The Court found that subsection 75(2) does not apply to the dividend received by the Brent Trust. Opco had received valuable consideration on the transfer of property to the Brent Trust and was an enduring beneficiary under the Brent Trust. The dividend income received by the Brent Trust was not attributable to Opco, but remained to be taxed in the hands of the Brent Trust itself. The court declined to consider the issues relating to GAAR as the issue was moot given the Court’s conclusions on the non-application of subsection 75(2).
It is perhaps unfortunate that the Court in Brent Trust was not required to consider whether GAAR would have applied to the structure sought to be implemented by the taxpayers. One can envision the same structure as the one described above being implemented without the trust paying fair market value consideration to the transferor corporation in exchange for shares received from the transferor corporation, in which case Sommerer may not apply. It remains to be seen whether the Court would consider such a structure to constitute a misuse or abuse of subsection 75(2) or of the provisions of the Act as a whole.

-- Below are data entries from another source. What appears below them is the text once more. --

Relaxed structures from a DFT study of SiCH3 adsorbed on Si-terminated Mo3Si(110)

They can include metastable forms and reference structures, such as a clean host or a free molecule. Learned potentials proposed many of the starting structures, and made any amorphous part.

A slab (CH3Mo48Si25), relaxed in rev-vdW-DF2 with the first 32 atoms held:
77
Lattice="11.9807 0 0 -3.9936 11.2955 0 0 0 22.5" pbc="T T F"
Si 5.99 0 6
Si 9.984 1.412 6
Si 1.997 2.824 6
Si 5.99 4.236 6
Si -1.997 5.648 6
Si 1.997 7.06 6
Si 5.99 8.472 6
Si -1.997 9.884 6
Mo 0.499 0.706 6.865
Mo 3.494 0.706 6.865
Mo -0.499 3.53 6.865
Mo 8.486 3.53 6.865
Mo 4.493 6.354 6.865
Mo 7.488 6.354 6.865
Mo 0.499 9.178 6.865
Mo 3.494 9.178 6.865
Mo 7.987 0.706 7.729
Mo 5.99 2.118 7.729
Mo 3.994 3.53 7.729
Mo 1.997 4.942 7.729
Mo 0 6.354 7.729
Mo -1.997 7.766 7.729
Mo 7.987 9.178 7.729
Mo 5.99 10.589 7.729
Mo 1.498 2.118 8.594
Mo 10.483 2.118 8.594
Mo 6.489 4.942 8.594
Mo 9.485 4.942 8.594
Mo 2.496 7.766 8.594
Mo 5.491 7.766 8.594
Mo -1.498 10.589 8.594
Mo 1.498 10.589 8.594
Si 0.013 0.007 9.438
Si 3.985 1.394 9.436
Si 7.99 2.839 9.438
Si -0.006 4.227 9.427
Si 4.004 5.654 9.431
Si 7.973 7.046 9.436
Si 0.003 8.484 9.432
Si 3.974 9.855 9.456
Mo 9.446 0.651 10.272
Mo 6.559 0.776 10.336
Mo 5.43 3.44 10.318
Mo 2.563 3.601 10.318
Mo 1.436 6.267 10.337
Mo -1.453 6.441 10.318
Mo -2.56 9.09 10.318
Mo 6.532 9.266 10.337
Mo 1.989 0.704 11.165
Mo 0.008 2.127 11.156
Mo 9.99 3.54 11.156
Mo 7.988 4.934 11.165
Mo 5.996 6.336 11.159
Mo 3.994 7.723 11.156
Mo 1.959 9.164 11.158
Mo -0.017 10.589 11.16
Mo 4.447 2.046 12.113
Mo 7.55 2.195 12.09
Mo 0.425 4.837 12.087
Mo 3.543 4.972 12.103
Mo 8.434 7.699 12.113
Mo -0.487 7.822 12.103
Mo 4.47 10.558 12.082
Mo 7.54 10.674 12.09
Si 6.038 0.067 12.717
Si 9.953 1.368 12.67
Si 2.045 2.88 12.697
Si 5.947 4.16 12.695
Si -1.96 5.712 12.697
Si 1.914 6.943 12.718
Si 6.037 8.538 12.718
Si -2.054 9.818 12.695
Si 3.302 8.888 13.447
C 3.127 8.645 15.315
H 3.496 7.652 15.607
H 2.071 8.731 15.607
H 3.712 9.419 15.832

A slab (CH3Mo48Si25), relaxed in rev-vdW-DF2 with the first 32 atoms held:
77
Lattice="11.9807 0 0 -3.9936 11.2955 0 0 0 22.5" pbc="T T F"
Si 5.99 0 6
Si 9.984 1.412 6
Si 1.997 2.824 6
Si 5.99 4.236 6
Si -1.997 5.648 6
Si 1.997 7.06 6
Si 5.99 8.472 6
Si -1.997 9.884 6
Mo 0.499 0.706 6.865
Mo 3.494 0.706 6.865
Mo -0.499 3.53 6.865
Mo 8.486 3.53 6.865
Mo 4.493 6.354 6.865
Mo 7.488 6.354 6.865
Mo 0.499 9.178 6.865
Mo 3.494 9.178 6.865
Mo 7.987 0.706 7.729
Mo 5.99 2.118 7.729
Mo 3.994 3.53 7.729
Mo 1.997 4.942 7.729
Mo 0 6.354 7.729
Mo -1.997 7.766 7.729
Mo 7.987 9.178 7.729
Mo 5.99 10.589 7.729
Mo 1.498 2.118 8.594
Mo 10.483 2.118 8.594
Mo 6.489 4.942 8.594
Mo 9.485 4.942 8.594
Mo 2.496 7.766 8.594
Mo 5.491 7.766 8.594
Mo -1.498 10.589 8.594
Mo 1.498 10.589 8.594
Si 0.005 0.013 9.439
Si 3.989 1.399 9.439
Si 7.995 2.827 9.423
Si -0.008 4.222 9.434
Si 4.004 5.658 9.436
Si 7.976 7.049 9.436
Si 0.009 8.485 9.434
Si 3.985 9.879 9.422
Mo 9.43 0.626 10.336
Mo 6.545 0.785 10.338
Mo 5.439 3.444 10.322
Mo 2.558 3.613 10.318
Mo 1.436 6.264 10.318
Mo -1.436 6.443 10.318
Mo -2.558 9.095 10.318
Mo 6.542 9.264 10.322
Mo 9.984 3.531 11.143
Mo 1.997 9.176 11.143
Mo 1.997 0.706 11.161
Mo 0.009 2.128 11.155
Mo 7.991 4.955 11.159
Mo 5.99 6.354 11.158
Mo 3.99 7.752 11.159
Mo -0.009 10.579 11.155
Mo 4.433 2.052 12.102
Mo 7.586 2.272 12.112
Mo 0.453 4.88 12.11
Mo 3.546 5.002 12.108
Mo 8.435 7.705 12.108
Mo -0.453 7.828 12.11
Mo 4.397 10.436 12.112
Mo 7.547 10.656 12.104
Si 5.995 0.056 12.718
Si 9.975 1.353 12.715
Si 2.043 2.891 12.691
Si 5.947 4.181 12.706
Si -1.949 5.713 12.684
Si 1.949 6.995 12.684
Si 6.034 8.525 12.706
Si -2.044 9.816 12.691
Si 7.977 0.701 14.04
C 7.971 0.704 15.923
H 8.983 0.928 16.288
H 7.283 1.475 16.296
H 3.671 11.018 16.308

However, the decision is reassuring for taxpayers who may have relied on Sommerer in the course of a transfer of property to a trust – for example, on the sale of property by a beneficiary of a trust to the trust in exchange for fair market value consideration. The decision is also relevant to certain planning techniques that rely on Sommerer in the course of an estate freeze in order to sell shares of a corporation to a family trust rather than having the family trust subscribe for new shares in the corporation. Taxpayers may now be more comfortable relying on the Court’s decision in Sommerer, particularly given the Minister’s successful reliance on Sommerer in denying the application of subsection 75(2) to a transfer for valuable consideration in Brent Trust.